Dole Proposes School-Choice Scholarship Program For K-12 Clinton Criticized For Opposition To Similar Education Proposals

Sandra Sobieraj Associated Press

In the latest election-year bidding on education, Bob Dole offered schoolchildren a “GI Bill” of their own Thursday $2.5 billion in federal scholarships to their choice of public, private and religious schools.

The Republican presidential candidate cast President Clinton as a coddler of the rich for his opposition to similar school-choice initiatives.

“The federal government should be giving fewer orders and offering more options,” Dole said in announcing his “opportunity scholarships” for some 4 million elementary and high school students.

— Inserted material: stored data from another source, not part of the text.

formula	symmetry	functional	remark	result
CoCuP	F-43m	MACE-MPA-0 (machine-learned potential)	without LO-TO splitting	highest optical phonon frequency at Γ 328 1/cm
GaAg2LuS4	I-4	r2SCAN meta-GGA	-	electron effective mass 0.29 m₀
Computed values

* Na6UMo4O18 in P-1, No. 2: r²SCAN voltage for the loosest Na atom 5.18 V, volume that the loosest Na atom takes up 24.7 Å³, binding energy of the loosest Na atom 5.18 eV, change of the cell's net moment with one Na atom removed 1 μB
* TiV3O9 in C2/m, No. 12: r²SCAN+U shear modulus 58 GPa, Young's modulus 154 GPa
* α-titanium in P63/mmc, No. 194, (11-22) face: r²SCAN surface energy 2.27 J/m² [experiment: Ti (P63/mmc): mean surface energy 1.7 J/m²]
* Mo2GaB in P63/mmc, No. 194: r²SCAN net magnetic moment 0.00 μB per atom
* LaY in R3m, No. 160, (01-12) face: r²SCAN surface energy 0.87 J/m²
* Y2Zr2N3 in C2/m: GGA-PBEsol bulk modulus 160 GPa
* Th3Ru in Cmcm, (010) surface: r²SCAN adsorption energy of H2O by r2SCAN -0.64 eV, adsorption energy of NH3 by r2SCAN -0.70 eV, adsorption energy of H2O less that of NH3 by r2SCAN 0.058 eV
* zinc-blende cobalt monoxide in F-43m, No. 216, V_O^× center: r²SCAN change of the net moment by a vacancy 0.00 μB
* CuGePSe in R3m, No. 160, (01-12) face: r²SCAN surface energy 0.51 J/m²
* ZrO2 (zirconium dioxide) in P42/nmc, No. 137: HSE calculated least direct gap 5.84 eV, density 6.11 g/cm³, energy above competing phases 33 meV/atom [experiment: density 6.1 g/cm³ (tetragonal, high-temperature form); ZrO2 (tetragonal, P42/nmc): smallest direct gap 5.87 eV (film, nanostructure, 5 nm layers in Al2O3 nanolaminate, Al2O3 absorption subtracted, optical transmission and reflection)]
* brownmillerite-type Sr2In2O5: r²SCAN+rVV10 volume 15.4 Å³ per atom [experiment: volume 15.46 Å³/atom (diffraction)]
* BaCu9Ge4 in I4/mcm: GGA-PBEsol bulk modulus 119 GPa
* NaBi5Ta4O18 in Cm, No. 8: derived from HSE06, and from the study of self-trapping (r²SCAN, with the carrier's self-interaction removed), with any spin-orbit correction calculated band gap, with any spin-orbit shift, less the depth of the self-trapped hole's level 2.37 eV
* Nd3Ni2Ga3 in Cmcm, No. 63: r²SCAN (remark: 4f moments left out) net magnetic moment 0.00 μB per atom
* TmZr3 in P63/mmc, No. 194: r²SCAN shear modulus 44 GPa, Young's modulus 113 GPa
* Hf2ZrN4 in Cmcm: r²SCAN+rVV10 net magnetic moment 0.00 μB per atom
* MgZrN2 in R-3m, No. 166: the study of doping limits (r²SCAN, against HSE06's band edges) p-type doping limit above the valence-band top 1.39 eV, n-type doping limit below the conduction-band bottom -0.19 eV
* LuY2O2Se2Br in I4mm, (118) surface: r²SCAN surface energy 0.83 J/m²
* monoclinic InGaO3 in C2/m, No. 12, V_O^× center: r²SCAN+rVV10 with the RPA's correction energy of a vacancy of O with the RPA's correction 4.48 eV
* Ag16Cd7CrSi8O32 in C2, No. 5: r²SCAN largest atomic moment 2.86 μB, magnetisation 0.00 T, lead of parallel spins over the best other order -1 meV per magnetic atom
* B1 scandium monoselenide: r²SCAN mean surface energy of the equilibrium shape 0.443 J/m², share of the equilibrium shape on its main form of face 100 %, flatness of the equilibrium shape 1, elongation of the equilibrium shape 1, formation energy of a 5 nm particle -1.718 eV per atom
* CdGeO3 (cadmium metagermanate) in C2/c, No. 15, (010) face: r²SCAN surface energy 0.74 J/m²
* MgB2O4 (magnesium metaborate) in P21/c, No. 14: HSE calculated band gap 8.10 eV
* InNb3O9 in C2/c, No. 15, (100) face: the study of adsorption in HSE06 (starting from r²SCAN's structures) adsorption energy of OH by HSE06 1.01 eV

He likened the scholarships to the military’s GI Bill, a program whose grants for education Dole took advantage of after World War II. “I want all of our children to have the same opportunities,” he said.

Speaking to an approving audience of students and parents in Milwaukee, where a similar state school-choice program is already in place, Dole blamed Clinton for last year’s failure of a plan to give District of Columbia students taxpayer help with private school tuitions.

“The president has said, in effect, ‘If you’re poor, stay in your place…you should have a choice if you have the money or if you have the power or the position or the prestige,” Dole said. “That’s not the way it ought to work in America and that’s why I’m on your side in this issue.”

He cast his scholarships as a matter of fairness, putting poor students on equal footing with those who can already afford private schools.

“This is something we can do right now to make the American dream a reality for everyone,” Dole said.

While the program is designed to cover expenses for schools with nominal tuition it wouldn’t begin to cover an expensive private school education.

Later Thursday, at an outdoor forum in Detroit, where Dole was also attending a fund-raising dinner, Dole said home-schooled students would also be eligible for scholarships. “We’re not downgrading public schools, but we are suggesting we need competition,” he told a crowd of about 400 on the lawn of Henry Ford’s Greenfield Village complex.

Dole’s proposal would give low- and middle-income students cash scholarships of at least $1,000 for elementary school, and $1,500 for high school. Last month, Clinton made students an offer of his own: a $1,500 tax credit for the first two years of college.